**PROBLEM TO SOLVE:** Output the material exactly, keeping every line intact.

**DATA BLOCK:**

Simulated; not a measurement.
{"formula": "LaCu4Ga", "space_group": "F-43m", "property": "spin–orbit splittings at the band edges", "method": {"name": "r²SCAN with spin–orbit coupling", "program": "dft", "known_error": "In our tests on 11 semiconductors with no atom heavier than tellurium, r²SCAN's split-off energies were typically 5% under the measured ones (in Carrier and Wei, arXiv:cond-mat/0403409), while its gaps are usually too narrow, and its spin splittings have had only one test against measurement (Sakano et al., arXiv:1205.3005)."}, "notes": ["The bands, and so the gap, were made self-consistent with spin–orbit coupling, with no atom moved.", "The remaining notes are on the crystal's structure and ground state.", "In an intermetallic compound, boride, carbide or silicide of a transition metal, the gap in r²SCAN can be too wide as well as too narrow."], "caution": "The crystal's structure or ground state is in some doubt; see the notes after the results.", "values": {"r²SCAN_gap_without_the_coupling_eV": 0.13, "r²SCAN_gap_with_the_coupling_eV": 0.11, "valence_top_at": "W", "conduction_bottom_at": "Γ", "valence_spin_splitting_meV": 40, "conduction_spin_splitting_meV": 0}, "structure": {"cell": {"a": 7.232}, "sites": [["La", "4a", 0, 0, 0], ["Cu", "16e", 0.6232, 0.6232, 0.6232], ["Ga", "4c", 0.25, 0.25, 0.25]], "relaxed_in": "r²SCAN", "starting_structure": "a calculated one from the Alexandria database"}, "ground_state": {"method": "r²SCAN", "program": "dft", "energy_above_hull_meV_per_atom": 83, "magnetic_order": "none"}, "notes_on_the_results": {"notes": ["Without the coupling, neither edge is a threefold level that lies clear of the other bands, so no split-off energy is given.", "Spins at the valence edge: the band's two branches lie 40 meV apart. The edge is a valley away from the k-points at which time reversal makes them meet, so it has no linear coefficient.", "Spins at the conduction edge: the band's two branches lie within 1 meV of each other. At Γ the level is fourfold, or nearly, so no one linear coefficient describes it.", "The remaining notes are on the crystal's structure and ground state.", "Another structure of this formula, one built by analogy with a form of CeCu₄Ga, in space group Cmmm, lies 76 meV per atom below the crystal."]}, "run_times": {"this_property": ["r²SCAN+SOC single point with band energies (6 atoms, 6×6×6 k-mesh, with a search for the band edges over many further k-points): 18 s on 16 vCPUs (Intel Xeon)."]}}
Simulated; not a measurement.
{"formula": "Sb2S3", "space_group": "C2/m", "property": "Mössbauer parameters", "of": {"nucleus": "121Sb"}, "method": {"name": "r²SCAN+rVV10", "program": "dft", "known_error": "In our tests its isomer shifts missed 16 measured ones by 0.5 mm/s on average, and its quadrupole couplings missed 83 measured ones of various elements, three of them Sb's, by 10% in the median."}, "notes": ["The parameters are for atoms at rest. Velocities are for the γ ray of 37.13 keV. The coupling is eQVzz, for the ground level's tabulated quadrupole moment Q of −543 mb (Stone, IAEA, INDC(NDS)-0833, 2021). A site's number counts its element's sites in the structure's order.", "The isomer shift is against InSb, from the density at the nucleus by a straight line that is fitted to the measured shifts of 16 sites. In our tests that line put InSb itself at +0.47 mm/s, and not at zero. How well it ranks similar crystals hasn't been tested.", "Spin–orbit coupling is left out, which can move the gradients at and beside Sb. In our tests it moved some heavy elements' by next to nothing, and Bi's in Bi₂Se₃ by over half.", "The remaining notes are on the crystal's structure and ground state.", "The gap in r²SCAN+rVV10 is typically 20 to 30% too narrow, by our tests."], "caution": "The crystal's structure or ground state is in some doubt; see the notes after the results.", "structure": {"cell": {"a": 13.762, "b": 3.805, "c": 11.176, "beta": 80.95}, "sites": [["Sb", "4i", 0.1284, 0, 0.4894], ["Sb", "4i", 0.2847, 0, 0.8319], ["S", "4i", 0.1342, 0, 1.0729], ["S", "4i", 0.2925, 0, 0.3682], ["S", "4i", 0.4263, 0, 0.6556]], "relaxed_in": "r²SCAN+rVV10", "starting_structure": "a guess, made by putting other elements into a known structure and scaling its cell"}, "values": {"sites": {"Sb1": {"isomer_shift_mm_per_s": -5.98, "quadrupole_coupling_mm_per_s": 9.53, "Vzz_1e21_V_per_m2": -21.7, "asymmetry": 0.07, "Vzz_axis": "towards a neighbouring S"}, "Sb2": {"isomer_shift_mm_per_s": -5.71, "quadrupole_coupling_mm_per_s": 8.03, "Vzz_1e21_V_per_m2": -18.3, "asymmetry": 0.4, "Vzz_axis": "at 56° to its shortest bond (to S)"}}, "mean_isomer_shift_mm_per_s": -5.85}, "ground_state": {"method": "r²SCAN+rVV10", "program": "dft", "energy_above_hull_meV_per_atom": 50, "magnetic_order": "none"}, "notes_on_the_results": {"notes": ["By Löwdin's projections, Sb1's valence shell holds 1.85 s and 2.40 p electrons, of which the p orbital along the axis of Vzz holds 0.88 electrons, and the two across it 0.76 each on average; Sb2's valence shell holds 1.86 s and 2.37 p electrons, of which the p orbital along the axis of Vzz holds 0.89 electrons, and the two across it 0.74 each on average. These counts move charge from anions to cations, so they compare only between sites with like neighbours, and to about 0.03 electron. In our tests an imbalance of under 0.2 electron followed the gradient poorly. In a few test crystals an s electron was worth about −19 mm/s of shift, and a p electron +1.", "The remaining notes are on the crystal's structure and ground state.", "The crystal's relaxation moved far from the starting structure.", "Started from a learned potential's guess instead, DFT relaxes the crystal into another form, with space group C2/m and 26.08 Å³ per atom, which is 12 meV per atom lower.", "The crystal lies 50 meV per atom above another structure of this formula, one from the Materials Project in space group Pnma."]}, "run_times": {"this_property": ["r²SCAN+rVV10 single point with electric field gradients (10 atoms, 144 k-points): 7 s on 16 vCPUs (AMD EPYC).", "r²SCAN+rVV10 single point (10 atoms, 144 k-points): 11 s on 16 vCPUs (AMD EPYC).", "Together these used 4.8 vCPU-minutes."]}}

**RESULT FOR THIS TASK:**
Simulated; not a measurement.
{"formula": "LaCu4Ga", "space_group": "F-43m", "property": "spin–orbit splittings at the band edges", "method": {"name": "r²SCAN with spin–orbit coupling", "program": "dft", "known_error": "In our tests on 11 semiconductors with no atom heavier than tellurium, r²SCAN's split-off energies were typically 5% under the measured ones (in Carrier and Wei, arXiv:cond-mat/0403409), while its gaps are usually too narrow, and its spin splittings have had only one test against measurement (Sakano et al., arXiv:1205.3005)."}, "notes": ["The bands, and so the gap, were made self-consistent with spin–orbit coupling, with no atom moved.", "The remaining notes are on the crystal's structure and ground state.", "In an intermetallic compound, boride, carbide or silicide of a transition metal, the gap in r²SCAN can be too wide as well as too narrow."], "caution": "The crystal's structure or ground state is in some doubt; see the notes after the results.", "values": {"r²SCAN_gap_without_the_coupling_eV": 0.13, "r²SCAN_gap_with_the_coupling_eV": 0.11, "valence_top_at": "W", "conduction_bottom_at": "Γ", "valence_spin_splitting_meV": 40, "conduction_spin_splitting_meV": 0}, "structure": {"cell": {"a": 7.232}, "sites": [["La", "4a", 0, 0, 0], ["Cu", "16e", 0.6232, 0.6232, 0.6232], ["Ga", "4c", 0.25, 0.25, 0.25]], "relaxed_in": "r²SCAN", "starting_structure": "a calculated one from the Alexandria database"}, "ground_state": {"method": "r²SCAN", "program": "dft", "energy_above_hull_meV_per_atom": 83, "magnetic_order": "none"}, "notes_on_the_results": {"notes": ["Without the coupling, neither edge is a threefold level that lies clear of the other bands, so no split-off energy is given.", "Spins at the valence edge: the band's two branches lie 40 meV apart. The edge is a valley away from the k-points at which time reversal makes them meet, so it has no linear coefficient.", "Spins at the conduction edge: the band's two branches lie within 1 meV of each other. At Γ the level is fourfold, or nearly, so no one linear coefficient describes it.", "The remaining notes are on the crystal's structure and ground state.", "Another structure of this formula, one built by analogy with a form of CeCu₄Ga, in space group Cmmm, lies 76 meV per atom below the crystal."]}, "run_times": {"this_property": ["r²SCAN+SOC single point with band energies (6 atoms, 6×6×6 k-mesh, with a search for the band edges over many further k-points): 18 s on 16 vCPUs (Intel Xeon)."]}}
Simulated; not a measurement.
{"formula": "Sb2S3", "space_group": "C2/m", "property": "Mössbauer parameters", "of": {"nucleus": "121Sb"}, "method": {"name": "r²SCAN+rVV10", "program": "dft", "known_error": "In our tests its isomer shifts missed 16 measured ones by 0.5 mm/s on average, and its quadrupole couplings missed 83 measured ones of various elements, three of them Sb's, by 10% in the median."}, "notes": ["The parameters are for atoms at rest. Velocities are for the γ ray of 37.13 keV. The coupling is eQVzz, for the ground level's tabulated quadrupole moment Q of −543 mb (Stone, IAEA, INDC(NDS)-0833, 2021). A site's number counts its element's sites in the structure's order.", "The isomer shift is against InSb, from the density at the nucleus by a straight line that is fitted to the measured shifts of 16 sites. In our tests that line put InSb itself at +0.47 mm/s, and not at zero. How well it ranks similar crystals hasn't been tested.", "Spin–orbit coupling is left out, which can move the gradients at and beside Sb. In our tests it moved some heavy elements' by next to nothing, and Bi's in Bi₂Se₃ by over half.", "The remaining notes are on the crystal's structure and ground state.", "The gap in r²SCAN+rVV10 is typically 20 to 30% too narrow, by our tests."], "caution": "The crystal's structure or ground state is in some doubt; see the notes after the results.", "structure": {"cell": {"a": 13.762, "b": 3.805, "c": 11.176, "beta": 80.95}, "sites": [["Sb", "4i", 0.1284, 0, 0.4894], ["Sb", "4i", 0.2847, 0, 0.8319], ["S", "4i", 0.1342, 0, 1.0729], ["S", "4i", 0.2925, 0, 0.3682], ["S", "4i", 0.4263, 0, 0.6556]], "relaxed_in": "r²SCAN+rVV10", "starting_structure": "a guess, made by putting other elements into a known structure and scaling its cell"}, "values": {"sites": {"Sb1": {"isomer_shift_mm_per_s": -5.98, "quadrupole_coupling_mm_per_s": 9.53, "Vzz_1e21_V_per_m2": -21.7, "asymmetry": 0.07, "Vzz_axis": "towards a neighbouring S"}, "Sb2": {"isomer_shift_mm_per_s": -5.71, "quadrupole_coupling_mm_per_s": 8.03, "Vzz_1e21_V_per_m2": -18.3, "asymmetry": 0.4, "Vzz_axis": "at 56° to its shortest bond (to S)"}}, "mean_isomer_shift_mm_per_s": -5.85}, "ground_state": {"method": "r²SCAN+rVV10", "program": "dft", "energy_above_hull_meV_per_atom": 50, "magnetic_order": "none"}, "notes_on_the_results": {"notes": ["By Löwdin's projections, Sb1's valence shell holds 1.85 s and 2.40 p electrons, of which the p orbital along the axis of Vzz holds 0.88 electrons, and the two across it 0.76 each on average; Sb2's valence shell holds 1.86 s and 2.37 p electrons, of which the p orbital along the axis of Vzz holds 0.89 electrons, and the two across it 0.74 each on average. These counts move charge from anions to cations, so they compare only between sites with like neighbours, and to about 0.03 electron. In our tests an imbalance of under 0.2 electron followed the gradient poorly. In a few test crystals an s electron was worth about −19 mm/s of shift, and a p electron +1.", "The remaining notes are on the crystal's structure and ground state.", "The crystal's relaxation moved far from the starting structure.", "Started from a learned potential's guess instead, DFT relaxes the crystal into another form, with space group C2/m and 26.08 Å³ per atom, which is 12 meV per atom lower.", "The crystal lies 50 meV per atom above another structure of this formula, one from the Materials Project in space group Pnma."]}, "run_times": {"this_property": ["r²SCAN+rVV10 single point with electric field gradients (10 atoms, 144 k-points): 7 s on 16 vCPUs (AMD EPYC).", "r²SCAN+rVV10 single point (10 atoms, 144 k-points): 11 s on 16 vCPUs (AMD EPYC).", "Together these used 4.8 vCPU-minutes."]}}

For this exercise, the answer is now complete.